The proposed two-pot system, which will apply to defined benefit funds, seeks to divide contributions into two separate pots: a 'savings pot' and a 'retirement pot'. Starting from 1 March 2024, one-third of contributions will be allocated to the savings pot, while the remaining two-thirds will be directed to the retirement pot.

Members will have the option to make one taxable withdrawal per year from the savings pot, provided the balance has reached a minimum threshold of R2,000. If an individual has multiple retirement funds, they will be permitted to make an annual withdrawal from each of the funds independently. Withdrawals from the savings pot will be taxed as part of the member's taxable income, based on their marginal tax rate.

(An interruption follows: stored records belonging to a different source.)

- ScLiV4O12 [#14]: ML-r2SCAN distance to the next valence band of its spin 0.00 eV
- Cs12CrGa3Cu18O21 [#15]: ML-r2SCAN+U distance to the next valence band of its spin 0.01 eV
- LiYCr2Ag2F12 [#164]: ML-r2SCAN+U distance to the next valence band of its spin 0.00 eV
- C20Cs16FeN6O10 [#2]: ML-r2SCAN+rVV10 distance to the next valence band of its spin 0.02 eV
- Ca2NiNb2O8 [#15]: ML-r2SCAN+U distance to the next valence band of its spin 0.02 eV
- KNaMnO2 [#12]: ML-r2SCAN+U distance to the next valence band of its spin 0.01 eV
- ZrVSi2Ge2O11 [#14]: ML-r2SCAN+U distance to the next valence band of its spin 0.00 eV
- Na2Co2AsS6 [C2/m]: ML-r2SCAN distance to the next valence band of its spin 0.19 eV
- GdWO4 [#14]: ML-r2SCAN+U distance to the next valence band of its spin 0.00 eV
- Ba2Sr2PrGdMn2H16 [#14]: ML-r2SCAN distance to the next valence band of its spin 0.01 eV
- K2CeScSe4 [#10]: ML-r2SCAN+rVV10 distance to the next valence band of its spin 1.72 eV
- C10H8Cl2MnRh2 [#50]: ML-r2SCAN+rVV10 distance to the next valence band of its spin 0.00 eV
- BaPbCr2O5 [#1]: ML-r2SCAN+U distance to the next valence band of its spin 0.16 eV
- CuCd5Cl12 [#12]: ML-r2SCAN+U+rVV10 distance to the next valence band of its spin 0.25 eV
- BaLi10NpFe7O21 [#15]: ML-r2SCAN+U distance to the next valence band of its spin 0.02 eV
- Ca3Cr2GeW3O18 [#14]: ML-r2SCAN distance to the next valence band of its spin 0.00 eV
- Mg3AgRu2O8 [C2/m]: ML-r2SCAN distance to the next valence band of its spin 0.16 eV
- Ca2Gd(BO3)2Cl [P21/m]: ML-r2SCAN distance to the next valence band of its spin 0.02 eV
- C14H14Cl2MnN4 [#4]: ML-r2SCAN+rVV10 distance to the next valence band of its spin 0.00 eV
- Y2Fe2Ag2HgBr14 [#12]: ML-r2SCAN+U+rVV10 distance to the next valence band of its spin 0.03 eV
- Ca6Co3GaO12 [#5]: ML-r2SCAN+U distance to the next valence band of its spin 0.02 eV
- Ce3CuMoS7 [#40]: ML-r2SCAN distance to the next valence band of its spin 0.00 eV
- NaLi3La2Ce2Se8 [#166]: ML-r2SCAN distance to the next valence band of its spin 0.98 eV
- TlFeO(CO3) [#189]: ML-r2SCAN+U+rVV10 distance to the next valence band of its spin 0.02 eV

The proposal also includes provisions for accumulated retirement funds up until 29 February 2024. These existing funds will be kept in a separate 'vested pot' and will not be subject to compulsory preservation when changing jobs. However, access to the vested pot will only be allowed upon retirement or resignation.

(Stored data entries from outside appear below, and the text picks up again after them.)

{"compound": "Pt3Sn(111) on TaN-terminated Ta2N(−12−11)", "method": "ML-r2SCAN+rVV10", "remark": "this method failed a lab check", "work of separation [J/m²]": 4.02}
{"compound": "Sr(111) on S-terminated Ti2SC(0001)", "method": "ML-r2SCAN+rVV10", "remark": "this method failed a lab check", "work of separation [J/m²]": 2.27}
{"compound": "CuPd(110) on MgWO4(010)", "method": "ML-r2SCAN+rVV10", "remark": "this method failed a lab check", "work of separation [J/m²]": 0.79}
{"compound": "TiAl(101) on TiB(210)", "method": "ML-r2SCAN+rVV10", "remark": "this method failed a lab check", "work of separation [J/m²]": 3.87}
{"compound": "TiAl(101) on B-terminated TiB2(0001)", "method": "ML-r2SCAN+rVV10", "remark": "this method failed a lab check", "work of separation [J/m²]": 5.38}
{"compound": "CuAu(101) on Ti-terminated CaTiO3(010)", "method": "ML-r2SCAN+rVV10", "remark": "this method failed a lab check", "work of separation [J/m²]": 0.99}
{"compound": "Y(0001) on O-terminated PdCoO2(0001)", "method": "ML-r2SCAN+rVV10", "remark": "this method failed a lab check", "work of separation [J/m²]": 5.50}
{"compound": "Ru(0001) on OsB2(110)", "method": "ML-r2SCAN+rVV10", "remark": "this method failed a lab check", "work of separation [J/m²]": 4.77}
{"compound": "Tl(0001) on CaTiO3(001)", "method": "ML-r2SCAN+rVV10", "remark": "this method failed a lab check", "work of separation [J/m²]": 0.52}
{"compound": "CuZn(110) on WB(110)", "method": "ML-r2SCAN+rVV10", "remark": "this method failed a lab check", "work of separation [J/m²]": 3.01}
{"compound": "Pd(001) on Re-terminated ReB2(0001)", "method": "ML-r2SCAN+rVV10", "remark": "this method failed a lab check", "work of separation [J/m²]": 5.02}
{"compound": "Cu3Au(111) on Pd2Si(11−21)", "method": "ML-r2SCAN+rVV10", "remark": "this method failed a lab check", "work of separation [J/m²]": 2.84}
{"compound": "Ir(001) on RhSi(001)", "method": "ML-r2SCAN+rVV10", "remark": "this method failed a lab check", "work of separation [J/m²]": 4.62}
{"compound": "Bi(0001) on NaCl(001) (rock salt structure)", "method": "ML-r2SCAN+rVV10", "remark": "this method failed a lab check", "work of separation [J/m²]": 0.21}
{"compound": "Au(001) on Sn-terminated Zr2SnC(0001)", "method": "ML-r2SCAN+rVV10", "remark": "this method failed a lab check", "work of separation [J/m²]": 2.51}
{"compound": "NiAl(110) on TiAl-terminated Ti3AlC(001)", "method": "ML-r2SCAN+rVV10", "remark": "this method failed a lab check", "work of separation [J/m²]": 2.93}
{"compound": "Sn(100) on Ti-terminated CaTiO3(010)", "method": "ML-r2SCAN+rVV10", "remark": "this method failed a lab check", "work of separation [J/m²]": 0.60}
{"compound": "TiN(001) on LaOBr(001)", "method": "ML-r2SCAN+rVV10", "remark": "this method failed a lab check", "work of separation [J/m²]": 0.32}
{"compound": "Sb(0001) on TaSi2(11−21)", "method": "ML-r2SCAN+rVV10", "remark": "this method failed a lab check", "work of separation [J/m²]": 1.14}
{"compound": "Mo(110) on KTaO3(110) (cubic perovskite structure)", "method": "ML-r2SCAN+rVV10", "remark": "this method failed a lab check", "work of separation [J/m²]": 1.71}
{"compound": "Ni(001) on IrO2(100) (rutile structure)", "method": "ML-r2SCAN+rVV10", "remark": "this method failed a lab check", "work of separation [J/m²]": 3.48}
{"compound": "Au(001) on Ta2C(01−11)", "method": "ML-r2SCAN+rVV10", "remark": "this method failed a lab check", "work of separation [J/m²]": 3.22}
{"compound": "V(110) on Ta2C(01−12) (anti-CdI2 structure)", "method": "ML-r2SCAN+rVV10", "remark": "this method failed a lab check", "work of separation [J/m²]": 4.46}
{"compound": "Al3Sc(111) on Ti-terminated Ti2SC(0001)", "method": "ML-r2SCAN+rVV10", "remark": "this method failed a lab check", "work of separation [J/m²]": 3.55}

To address the need for immediate access to funds, the government has recommended allowing members to transfer a portion of their vested pot as 'seed capital' into the savings pot. The seeding capital amount will be set at 10% of the fund balance, with a maximum limit of R25,000.

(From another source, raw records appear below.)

Q: What does ML-r2SCAN give for Mg3Sc3InGa2Au8 [C2/m] (remark: probably metallic, and in good metals electrons carry most of the heat)?
A: The minimum lattice thermal conductivity is 0.550 W/m·K.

Estimates from a network trained on simulations (not first-principles results):

Formula & Space group & Method & K$_{0}$ [GPa] \\
\hline
CuAlMoTe4 & I-4 & ML-r2SCAN+rVV10 & 34.2 \\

Upon resignation, members will be entitled to their full actuarial interest, which includes the vested pot and the savings pot balances. The retirement pot will be preserved and only accessible upon retirement or in the event of death. The treatment of the retirement pot on retrenchment is still under consideration.

When a member dies, the benefits paid out will be based on the balances of the three pots, taking into account any service adjustments already made. There will be no requirement to annuitise the balance from the retirement pot.

The Revenue Laws Amendment Bill, including the two-pot system proposal, is currently open for public comment and further consultation with stakeholders. If introduced in March 2024 as currently proposed, it could create further challenges for expatriates seeking to withdraw their retirement funds from South Africa in addition to the three-year lock-in rule introduced in 2021.

To enable the remittance of encashed retirement funds, expats are required to obtain a Notice of Non-resident Status from the South African Revenue Service (SARS) and adhere to the Approval International Transfer under the Tax Compliance Status System. The relevant tax table to be applied to the tax calculation is determined by the type of encashment.

It is currently unclear whether the proposed two-pot system will require the categorisation of each of the pots to be taxed separately according to their differing values. Expats may therefore need to assess the distinct tax implications for each of their savings, retirement and vested components once they have ceased to be tax resident.